4/10
Routine B Crimebuster.
24 September 2007
Warning: Spoilers
It zips along quickly, like most B productions, with little wasted motion and no time spent on incidental events or reality intrusions. It's a British crime thriller starring Esmond Knight and Lilli Palmer and was made in 1935, about the time Hitchcock was hitting his stride in the same arena.

You can't help wondering, as this thing rolls along in its complicated but uninspired way, like any cheap second feature starring Boston Blackie or Charlie Chan, what Hitchcock would have done with it. There's even a scene shot in an illegal casino in which one of the villains is eating a meal. And that's it. He just eats. All the scenes show about as much interest on the part of the participants as this one, as exciting as watching a barnacle clinging to a rock.

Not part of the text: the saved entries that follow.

Q: What does LAK on r²SCAN geometries give for an O atom (bonded to 3 In and 1 Ga; to 2 In and 1 Ga without the defect; 2.97 Å from the defect) at interstitial H (charge -1; as H on metal; nearest metals Ga at 1.6 Å, In at 2.1 Å, In at 2.7 Å, Zn at 3.3 Å and In at 3.4 Å) in amorphous InGaZnO4 (remark: such values missed their lab check; a learned potential made the glass; usually not the lowest form at this charge)?
A: The ¹⁷O quadrupole coupling C_Q (eQV_zz/h) is 3.11 MHz.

Calculated properties

crystal, space group, functional, calculated lowest direct bandgap [eV]
ZnPb5Se5Te, #143, ωB97X, 5.609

{"compound": "Au4PCl", "space_group": "P-3", "method": "r²SCAN+rVV10", "magnetic moment [μ_B/atom]": 0.00}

DFT results

At the r2SCAN level, hexagonal ZnCu$_6$Si in P$\bar{6}$m2 shows a volume of 11.7 Å³/atom.
At the r²SCAN+rVV10 level, Sb2S2Se in R-3m (-2.25% biaxial strain in the (0001) plane) shows a volume of 24.7 Å³/atom.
DFT results

Formula; Symmetry; Case; Method; Remark; Result
rhombohedral Zn₂CdMg₃S₆; R3m; Cl_S defect (site 5 of 6), substituted fraction x = 1/18; HSE06; doubtful: the run may have ended in a false, metastable or unconverged electronic or spin state; calculated widest gap in the density of states around EF 2.566 eV
tetragonal Pd₂Co; I4/mmm; (001)-oriented surface, 5.5 Å thick film; SOGGA; -; "average DOS within approximately ±0.2 eV of the Fermi level 1.183 states/eV per atom; spin polarisation in the vicinity of the Fermi level -67.12 %; highest spin magnetic moment among all atomic sites 2.094 Bohr magnetons"
orthorhombic HfCu₂BaSe₄; I222; (001)-oriented surface, 8.5 Å thick film; PBEsol; -; E_vac − E_VBM 5.35 eV
tetragonal CuPN₂; I4̄2d; -; HISS; -; "calculated widest gap in the density of states around EF 3.997 eV; calculated E_LUMO − E_HOMO 3.997 eV"
hexagonal magnesium diboride; -; -; LDA+SOC; -; average DOS within approximately ±0.4 eV of the Fermi level 0.226 states/eV per atom
MgGa2Se3Te; C2; -; PBEsol; -; electron effective mass 0.17 mₑ
monoclinic BiAgCsCl₆; C2; -; r²SCAN+rVV10; -; calculated energy gap 0.00 eV
cubic AlWTaTi; F4̄3m; Sc_Ti defect, substituted fraction x = 1/8; PBEsol; -; average DOS within approximately ±0.4 eV of the Fermi level 0.551 states/eV per atom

Lilli Palmer plays a slightly tarnished moll who falls for the hero and turns good. She's recognizable to those familiar with her later films only because her voice is the same. It's really strange. She was 21 when this was released and quite pretty. Ten or fifteen years later she was beautiful. Did she get a nose job, or what? Unless you have a taste for old-fashioned crime films with the undercover Scotland Yard agent finally trapping the cackling villain -- "Of course, you think I'm mad. I prefer to call it genius." -- you might better think about spending your time doing something other than this absolutely formulaic B film.